Superintendent Murphy discussed a child’s sense of belonging, which is a social-emotional (SEL) goal, being correlated to their academic success, and that though OSD is a high achieving district, it should always grow. Goals include: 

  • Academics: 60th percentile or higher for median academic growth
  • SEL: 65% of elementary students and 55% of secondary students feeling like they belong
  • Organizational: Murphy saw “an opportunity to reimagine program offerings, how we use our facilities…micro schools, career pathways, p-tech partnerships in health care, environmental education, sciences.” Expanding the Freedom Farm and a Capitol Building page program were also mentioned.
  • Fiscal: Though the district is set to grow by 270 children over the next 3 years, Superintendent Murphy was adamant about having a 7% ending fund balance (EFB) in the next 4 years to cover one month’s payroll. This would be close to $14m in the 2025-26 school year. 4.7% EFB for 2026-2027 is a near term goal that means Superintendent Murphy would like to revisit the projected budget before the “books close in November.”
    Some ideas for meeting this goal include:
    • A hiring freeze
    • Further right-sizing based on enrollment
    • Lobbying
    • Adjusted staffing ratios. Murphy said, “It’s about flexibility in these areas…smaller classes versus larger sizes are preferred, right? But there is a lot of data out there now that says that class size does not make that much of a difference.” Murphy explained that adding one child to each classroom could add $750k to the budget. There was no further elaboration.

Other parts of the discussion focused on the number of paraeducators districtwide, that Hispanic children are underperforming at all schools, and communication improvements based on the communications audit. 

Director Huffman mentioned the need for a completely different budget survey, and Director Seidel asked for less community members, parents, and staff (stakeholders) in committees and more “content matter experts.” She also asked for “guardrails” to be developed in order for the budget to be reviewed before November. They will be discussed at the next work session in September.

WSSDA Board Self-Assessment

A representative from WSSDA came to facilitate an assessment of the board based on worksheets submitted by all board members.
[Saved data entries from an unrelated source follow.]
159
Lattice="10.5 0 0 0 10.5 0 0 0 29" pbc="T T F"
O 8.869 8.301 5.471
O 10.175 5.834 5.592
O 0.759 0.532 5.728
O 6.502 7.397 5.718
O 6.655 10.052 5.721
O 0.396 3.266 5.774
O 6.299 2.237 5.857
O 8.28 4 5.872
O 0.887 8.255 6.033
Si 7.415 8.677 6.115
Si 10.03 7.358 6.159
Si 9.808 4.388 6.266
O 5.803 4.938 6.27
Si 6.811 3.659 6.464
Si 0.844 1.93 6.579
Si 6.358 0.833 6.702
Si 0.954 9.727 6.714
Si 6.037 6.415 6.913
O 2.39 1.992 7.142
O 4.859 0.7 7.418
O 2.43 9.941 7.382
O 7.738 0.859 7.601
O 4.779 7.23 7.555
O 9.678 7.114 7.722
O 10.159 9.803 7.736
O 10.222 1.77 7.778
O 7.6 8.695 7.757
Si 3.263 0.778 7.852
O 9.866 4.404 7.881
O 6.827 3.411 8.06
O 7.197 6.24 8.072
Si 9.21 0.554 8.248
Si 8.287 7.394 8.49
O 2.878 5.903 8.622
O 4.265 3.652 8.879
Si 3.914 7.117 8.898
O 3.237 8.502 9.266
O 2.811 0.672 9.402
Si 5.795 3.178 9.359
Si 10.272 4.063 9.384
Si 2.969 4.485 9.403
O 1.452 3.829 9.537
O 9.278 0.446 9.859
O 8.843 8.119 9.899
O 5.479 1.717 10.04
O 9.744 5.456 10.061
O 9.555 2.882 10.189
Si 2.635 9.693 10.175
O 4.726 6.717 10.263
O 6.528 4.149 10.45
O 1.096 9.17 10.461
O 3.296 4.715 10.998
Si 10.019 8.742 10.976
Si 9.496 1.486 11.144
Si 4.521 1.105 11.332
O 3.773 10.077 11.296
Si 9.763 5.799 11.633
Si 4.212 5.957 11.619
O 3.446 2.163 11.773
Mg 1.885 3.24 11.769
O 10.066 7.364 11.908
O 8.136 1.54 11.967
Si 6.797 4.551 11.998
O 0.275 1.955 12.119
O 9.758 9.906 12.072
O 0.526 5.024 12.241
O 8.296 5.272 12.316
O 5.613 5.602 12.377
O 5.653 0.842 12.486
O 3.207 6.564 12.686
Si 6.944 1.676 13.04
O 6.597 3.292 12.956
Si 0.368 2.353 13.815
O 1.606 3.432 13.768
Hf 1.673 5.742 13.859
Mg 0.153 9.698 13.876
O 9.524 3.092 14.349
O 1.454 7.853 14.285
O 0.622 0.956 14.526
O 7.193 1.284 14.548
Mg 8.834 4.903 14.565
Cs 5.051 7.671 14.788
Cs 4.037 2.216 14.851
O 10.454 5.912 14.998
O 7.093 4.776 15.442
O 2.911 5.326 15.367
Mg 8.32 2.318 15.702
O 9.98 9.176 15.748
Hf 0.653 7.582 16.035
O 2.326 8.394 17.037
O 8.382 1.047 17.233
O 8.669 3.624 17.256
Hf 3.089 4.957 17.299
Hf 6.996 4.979 17.341
O 4.867 0.785 17.441
O 5.036 5.995 17.38
O 1.243 6.099 17.445
O 8.568 6.25 17.401
Hf 9.849 10.174 17.526
O 1.378 0.453 17.61
O 1.665 3.543 17.747
O 4.303 3.452 17.673
O 5.168 8.836 17.812
Mg 6.6 10.266 17.806
Hf 3.297 9.972 17.945
Mg 10.32 4.716 17.964
O 8.122 9.137 18.196
O 10.475 8.404 18.324
O 6.683 3.476 18.83
Hf 1.249 2.031 18.95
Hf 5.051 2.15 18.913
Hf 8.422 2.333 18.916
Hf 4.898 7.269 18.934
Hf 1.571 7.391 19.009
Hf 8.644 7.406 18.976
O 10.152 3.268 19.322
O 3.188 6.03 19.3
O 10.044 0.761 19.381
O 6.721 0.938 19.441
O 3.183 1.106 19.42
O 6.753 6.475 19.377
O 10.274 6.194 19.538
O 3.147 8.692 19.457
O 1.438 2.092 21.093
O 4.942 2.087 21.092
O 8.446 2.091 21.096
O 1.442 7.343 21.105
O 4.944 7.338 21.101
O 8.449 7.34 21.1
O 1.445 4.815 21.3
O 4.941 4.811 21.29
O 8.447 4.814 21.295
O 1.446 10.062 21.293

Relaxed structures: TaVRu2

Biaxial strain was applied to TaVRu2 in the (001) plane. Positive strain is tensile. The atoms and the rest of the lattice relaxed, so that the only stress is the imposed one.

TaVRu2 (P4/mmm), relaxed in r2SCAN (VASP):
{"group": "P4/mmm", "cell": {"a": 2.944, "c": 6.738}, "sites": [["Ru", "2h", 0.5, 0.5, 0.2179], ["Ta", "1b", 0, 0, 0.5], ["V", "1a", 0, 0, 0]]}

TaVRu2 (P4/mmm), -0.75% biaxial strain in the (001) plane, relaxed in r2SCAN (VASP):
{"group": "P4/mmm", "cell": {"a": 2.921, "c": 6.798}, "sites": [["Ru", "2h", 0.5, 0.5, 0.2173], ["Ta", "1b", 0, 0, 0.5], ["V", "1a", 0, 0, 0]]}

TaVRu2 (P4/mmm), -0.75% biaxial strain in the (001) plane, relaxed in PBEsol (VASP):
{"group": "P4/mmm", "cell": {"a": 2.903, "c": 6.753}, "sites": [["Ru", "2h", 0.5, 0.5, 0.2185], ["Ta", "1b", 0, 0, 0.5], ["V", "1a", 0, 0, 0]]}

TaVRu2 (P4/mmm), -1.5% biaxial strain in the (001) plane, relaxed in r2SCAN (VASP):
{"group": "P4/mmm", "cell": {"a": 2.899, "c": 6.853}, "sites": [["Ru", "2h", 0.5, 0.5, 0.2169], ["Ta", "1b", 0, 0, 0.5], ["V", "1a", 0, 0, 0]]}

TaVRu2 (P4/mmm), -1.5% biaxial strain in the (001) plane, relaxed in PBEsol (VASP):
{"group": "P4/mmm", "cell": {"a": 2.881, "c": 6.815}, "sites": [["Ru", "2h", 0.5, 0.5, 0.2181], ["Ta", "1b", 0, 0, 0.5], ["V", "1a", 0, 0, 0]]}

TaVRu2 (P4/mmm), -2.25% biaxial strain in the (001) plane, relaxed in r2SCAN (VASP) (doubtful):
{"group": "P4/mmm", "cell": {"a": 2.877, "c": 6.91}, "sites": [["Ru", "2h", 0.5, 0.5, 0.2166], ["Ta", "1b", 0, 0, 0.5], ["V", "1a", 0, 0, 0]]}

TaVRu2 (P4/mmm), -2.25% biaxial strain in the (001) plane, relaxed in PBEsol (VASP):
{"group": "P4/mmm", "cell": {"a": 2.859, "c": 6.877}, "sites": [["Ru", "2h", 0.5, 0.5, 0.2178], ["Ta", "1b", 0, 0, 0.5], ["V", "1a", 0, 0, 0]]}

TaVRu2 (P4/mmm), -2.25% biaxial strain in the (001) plane, other dimensions held, relaxed in r2SCAN (VASP):
{"group": "P4/mmm", "cell": {"a": 2.877, "c": 6.738}, "sites": [["Ru", "2h", 0.5, 0.5, 0.2178], ["Ta", "1b", 0, 0, 0.5], ["V", "1a", 0, 0, 0]]}

TaVRu2 (P4/mmm), -2.25% biaxial strain in the (001) plane, other dimensions held, relaxed in PBEsol (VASP):
{"group": "P4/mmm", "cell": {"a": 2.859, "c": 6.691}, "sites": [["Ru", "2h", 0.5, 0.5, 0.219], ["Ta", "1b", 0, 0, 0.5], ["V", "1a", 0, 0, 0]]}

The board scored highest on the WSSDA standard “Set and communicate high expectations for student learning with clear goals and plans for meeting those expectations” and lowest on the standard “Provide responsible school district governance.”

The board said that they could be more transparent with the community about fiscal matters by adding a monthly cashflow dashboard, and that they could update student outcome metrics as new data emerged.

President Clifthorne and Director Huffman would like to improve the budget survey to get better data about the community’s preferences. Huffman thought it should not ask who to fire, but what our goals and values are as a school district. Clifthorne thought the board should set goals for its own performance.

The WSSDA standard “engage local community and represent the values and expectations they hold for their schools” ranked second lowest, but led to more conversation. Director Seidel expressed that random meetings are not consistent, and that one-on-one meetings undermine the board’s collective governance. Superintendent Murphy recommended community cafes, akin to the cafe at Olympia High School in March 2024. Seidel expressed wanting more communication with parents beyond surveys and board meeting comment periods.

Director Clifthorne was frustrated by one board member’s assessment of board communication protocols. Though Clifthorne said that he follows two written protocols for communication, there are no written communication protocols for the board. 

In the fall, there will be a Long Term Capital Facilities Planning Committee presentation, but there was not time to address the school year’s board calendar, so it was not scheduled.